You can run queries against your archived data.
Connection String¶
To run queries, you must first connect to your Online Archive. Your cluster connection string allows you to only query data in your Atlas cluster. To query your Online Archive, you must use one of the following:
- Connect to Online Archive - this read-only connection string allows you to read data directly from the live cluster, thereby impacting available resources for IOPS, and from your Online Archive.
- Connect to Online Archive and Cluster - this read-only connection string allows you to read data from the Online Archive only and doesn't affect resources of the cluster.
Performance Considerations¶
In general, your queries against archived data will be much slower than your queries against data on the Atlas cluster. When you query your cluster and archived data through the federated connection string:
- Blocking queries, such as sorts that consume and process all input documents to the sort operation before returning results, have performance characteristics associated with the slowest storage, the archive, being queried. The sort operations require all data from the sources being queried before returning the results.
- Streaming queries, such as finds, have performance characteristics associated with the highest performing storage, the Atlas cluster, being queried.

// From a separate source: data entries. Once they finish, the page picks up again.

{"formula": "F-43m GaSb(100) contacted by Fd-3m PrPt2(100), coincidence cell 2", "xc": "ML-r2SCAN+rVV10 with HSE06 band edges", "remark": "this method failed a lab check; 4f levels left out", "n-SBH [eV]": 0.47}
Machine-learning estimates.

[ML-RPBE] Li2MnSe4V (110) (P2/m, #10): RPBE ΔE_ads(*O) = 0.83 eV
[ML-r2SCAN+rVV10 with HSE06 band edges] HfW2(100)/germanium selenide (001) (remark: this method failed a lab check): electron injection barrier = 0.81 eV
[ML-r2SCAN+rVV10] Ba4N4Ti (P-1, #2): isotope-pure κph at T = 300 K, averaged over directions (BTE, r2SCAN) = 1.08 W/mK
[ML-r²SCAN] gallium arsenide (100)/lanthanum monosilicide interface: interface energy per unit area = -0.82 J/m^2
[ML-r2SCAN with HSE06 band edges] CdSSe3SnTl2 (Cm, #8), Nd on the Cd site (remark: further charges may be stable; 4f levels left out): (0/+1) donor level above the valence band = 1.21 eV
[ML-r2SCAN with HSE06 band edges] ZrOs2 on N-terminated diamond(110) (remark: this method failed a lab check): electron injection barrier = 2.87 eV
[ML-r²SCAN] AgF3La2Zr4 (P-4m2, #115): ΔEf = -1.55 eV/atom
[ML-r²SCAN] GaLuO3 (10-11) (P6_3/mmc, #194): surface energy per unit area = 1.36 J/m^2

trigonal Ba1 Ge1 O6 Te1 (space group P312), Al substitutional on Ge (Al_Ge), optimal growth conditions for forming the defect
functional: ML-r2SCAN with HSE06 band edges
remark: further charges may be stable
midgap formation energy: 0.45 eV

monoclinic O5 Si1 Y2 (space group C2/c), N substitutional on O (N_O), optimal growth conditions for forming the defect
functional: ML-r2SCAN with HSE06 band edges
remark: further charges may be stable
midgap formation energy: 1.63 eV

orthorhombic B1 P1 S4 (space group I222), Si substitutional on B (Si_B), optimal growth conditions for forming the defect
functional: ML-r2SCAN+rVV10 with HSE06 band edges
remark: further charges may be stable
midgap formation energy: 1.15 eV

orthorhombic S1 Sn1 (space group Cmcm), Ca in an interstitial position (Ca_i)
functional: an ML model of the study of a defect (r2SCAN+rVV10, against HSE06's band edges)
remark: further charges may be stable
mid-gap defect formation energy in the most favourable chemical-potential limit: 2.46 eV

rhombohedral O (space group R-3), O self-interstitial (O_i), optimal growth conditions for forming the defect
functional: ML-r2SCAN+rVV10 with HSE06 band edges
remark: further charges may be stable
midgap formation energy: 2.48 eV

MgCd3Te4 (space group P-43m), interstitial Ga
functional: an ML model of the study of a defect (r2SCAN+rVV10, against HSE06's band edges)
remark: further charges may be stable
mid-gap defect formation energy in the most favourable chemical-potential limit: 1.71 eV

orthorhombic O4 Si1 Zn2 (space group Pbca), H in an interstitial position (H_i)
functional: an ML model of the study of a defect (r2SCAN, against HSE06's band edges, with one trapped carrier's self-interaction removed)
remark: further charges may be stable
mid-gap defect formation energy in the most favourable chemical-potential limit: 0.33 eV

trigonal Dy1 K3 O8 V2 (space group P-3m1), Hf substitutional on vanadium (Hf_V), optimal growth conditions for forming the defect
functional: ML-r2SCAN with HSE06 band edges
remark: further charges may be stable
midgap formation energy: 1.53 eV

hexagonal Cu1 Ge1 La3 S7 (space group P63), Pd substitutional on Cu (Pd_Cu), optimal growth conditions for forming the defect
functional: ML-r2SCAN with HSE06 band edges
remark: further charges may be stable
midgap formation energy: 0.68 eV

YSbSe3 (space group P21/m), Ge on Sb's site, in the growth that favours it most
functional: ML-r2SCAN+rVV10 with HSE06 band edges
remark: further charges may be stable
midgap formation energy: 0.14 eV

hexagonal Ba1 O4 Sn3 (space group P-62c), H in an interstitial position (H_i)
functional: an ML model of the study of a defect (r2SCAN, against HSE06's band edges)
remark: further charges may be stable
mid-gap defect formation energy in the most favourable chemical-potential limit: 1.34 eV

Zn2TePo (space group P-4m2), Te on Po's site, in the growth that favours it most
functional: ML-r2SCAN+rVV10 with HSE06 band edges
remark: further charges may be stable
midgap formation energy: -0.07 eV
Neural-network predictions for materials that may not exist (not calculations):

Ruddlesden-Popper Sr2MnO4, (110) facet
functional: ML-r²SCAN+U
estimated gap at face: 0.83 eV

BiAlS3 in #11, (10-2) facet
functional: ML-r²SCAN+rVV10
estimated gap at face: 1.58 eV

AgYO2 in C2/c, (001) surface
functional: ML-r2SCAN
estimated gap at face: 1.82 eV

barium carbonate in #189, (11-20) facet
functional: ML-r2SCAN
estimated gap at face: 4.29 eV

InBSb2 in #122, (110) facet
functional: ML-r²SCAN+rVV10
estimated gap at face: 0.37 eV

ordered Ca3Sb1.5P0.5 in #14, (10-1) facet
functional: ML-r²SCAN+rVV10
estimated gap at face: 1.09 eV

CaHfV2O8 in #82, (001) facet
functional: ML-r2SCAN
estimated gap at face: 2.78 eV

ZrCN2 in #166, (01-12) facet
functional: ML-r2SCAN
estimated gap at face: 1.98 eV

Mg17Sc3ZnN15 in I4132, (110) surface
functional: ML-r2SCAN
estimated gap at face: 0.91 eV

K2NiF4-type dirubidium manganese tetrafluoride, (110) facet
functional: ML-r²SCAN+U
estimated gap at face: 3.69 eV

PbMoF6 in #148, (01-12) facet
functional: ML-r²SCAN+U
estimated gap at face: 1.66 eV

orthorhombic lanthanum rhodium oxide, (010) facet
functional: ML-r2SCAN
estimated gap at face: 0.47 eV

Neural-network predictions for real and hypothetical materials

| Compound | Symmetry | Functional | Result |
|---|---|---|---|
| Y2LiIr | #123 | ML-r²SCAN | elastic constant C66 30.9 GPa |
| La2Mg9Sb14Pd6 | C2/m | ML-r2SCAN+rVV10 | unscreened Drude plasma frequency ħω_p 2.45 eV |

Surrogate-model predictions for known or invented materials (not simulated directly):

When amorphous 84.7HfO₂-5.8La₂O₃-9.5SiO₂ (mol%) is calculated with ML-r2SCAN+rVV10 (remark: a learned potential made the glass), the E_form is -3.7 eV per atom. When GeWO5 (Cm) is calculated with ML-r2SCAN+rVV10, the predicted energy band gap is 2.6 eV. When Hf₂Ga₂N (P1̄, no. 2) is calculated with ML-GGA-PBEsol, the E_form is -1.0 eV per atom. We ran ML-r2SCAN+rVV10 on Y₂O₂IBr (P3, no. 143) and found that its effective mass of a hole (m*h) is 1.2 m0. When the (0 0 1) facet of Sr₂GaO₃Cl (P4/nmm, no. 129) is calculated with ML-r2SCAN+U+rVV10, the ionisation energy is 6.5 eV. When Mg interstitial migration in HfMg (Pm3̄m, no. 221) (path: the easiest) is calculated with ML-r2SCAN on a learned potential's paths, the activation barrier for hopping is 0.0 eV. We ran ML-r2SCAN+rVV10 on a-Si₀.₈₆Ta₀.₁₄O₁.₅₀₅N₀.₃₇₆ (remark: a learned potential made the glass) and found that its E_form is -2.5 eV per atom. We ran ML-r2SCAN+rVV10 with HSE06 band edges on monolayer h-BN on Re(0001) (remark: this method failed a lab check) and found that its Schottky barrier height for electrons is 2.2 eV. We ran ML-r²SCAN on a-ZrO₂ covered by Ru₃Tc, with 7 interfacial O atoms per nm² (remark: a learned potential made the glass; this method failed a lab check) and found that its effective work function is 5.2 eV. We ran ML-GGA-PBEsol on ZrAg₂TeSeO₈ (P1, no. 1) and found that its ε(0) is 16. We ran ML-r2SCAN+rVV10 with HSE06 band edges on cubic C (110) grown on YAlO₃ (001) and found that its VBM of the film relative to the substrate is 2.6 eV. We ran ML-r2SCAN+rVV10 with HSE06 band edges on I41/amd YSi2(001) on Pnma LaInO3(110) (remark: this method failed a lab check) and found that its Schottky barrier height for electrons is 1.1 eV.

| Compound | Space group | Theory | Result |
|---|---|---|---|
| Y4ScAlCu5 | I-42m | ML-DFT-r2SCAN | free-carrier plasma frequency 2.85 eV |
| Hf4In5Al2 | P2/m | ML-DFT-r2SCAN | free-carrier plasma frequency 2.70 eV |
| Ta4Nb5Mo | P4/mmm | ML-DFT-r2SCAN | free-carrier plasma frequency 7.54 eV |
| Ca2Au3Ga | Pbam | ML-DFT-r2SCAN | free-carrier plasma frequency 4.19 eV |
| Ca2IrGa | P2_1/m | ML-DFT-r2SCAN | free-carrier plasma frequency 3.31 eV |
| In3GaBi5Au6 | P-6m2 | ML-r²SCAN+rVV10 | free-carrier plasma frequency 4.57 eV |
| Zr3MgSi2 | Pnma | ML-DFT-r2SCAN | free-carrier plasma frequency 2.11 eV |
| V12NiAl3 | Pmmm | ML-r²SCAN+rVV10, from the Fermi surface | average plasma frequency 2.16 eV |
| ZnP5Si | R3m | ML-r²SCAN, from the Fermi surface | average plasma frequency 3.23 eV |
| Pd3InAl2 | P4/mmm | ML-DFT-r2SCAN | free-carrier plasma frequency 7.08 eV |
| ZrPdAl2 | Pnma | ML-DFT-r2SCAN | free-carrier plasma frequency 1.57 eV |
| Cu5Zn2Fe | I4/mmm | ML-DFT-r2SCAN | free-carrier plasma frequency 5.44 eV |
| Ni7Pd2Pt8Rh4 | P3m1 | ML-DFT-r2SCAN | free-carrier plasma frequency 5.24 eV |
| BaIn2Ga6Cu8Ge3 | P4mm | ML-DFT-r2SCAN | free-carrier plasma frequency 5.37 eV |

Atlas returns the results as soon as they are available, which means returning results from the archive takes longer than returning results from the Atlas cluster.
Query Price¶
For your federated and archive-only queries, you incur costs for the following items.
Data Scan¶
During data scan, Atlas processes data from both the cluster and
the archive. Atlas runs as much of the query on the cluster as it
can to minimize the amount of data it needs to scan. For example, for a
match
query that specifies a specific value, Atlas only
retrieves documents with the specified value from the cluster.
Atlas then combines the retrieved documents with the archived data
and returns.
For blocking queries that need to access all data stored in the
underlying cluster, Atlas retrieves all data. For example, for a
sort
(with no match
), Atlas retrieves all data from the
cluster and archive to be sorted.
Data Access¶
MongoDB charges a fee for each partition that you query in the archive. If your query requires querying specific partitions, MongoDB downloads the partitions and each downloaded partition corresponds to a single access.
Data Seek¶
To find partitions based on the query and query fields, Atlas runs operations on the archive. Each such operation that Atlas runs finds up to 1000 partitions. Atlas runs the minimum number of required operations to find the partitions required to satisfy the query. For example, if your query requires 100 partitions that are covered in your query fields, Atlas runs only one operation to satisfy the query.
Data Transfer¶
Data that is transferred to the federated infrastructure incurs data transfer costs.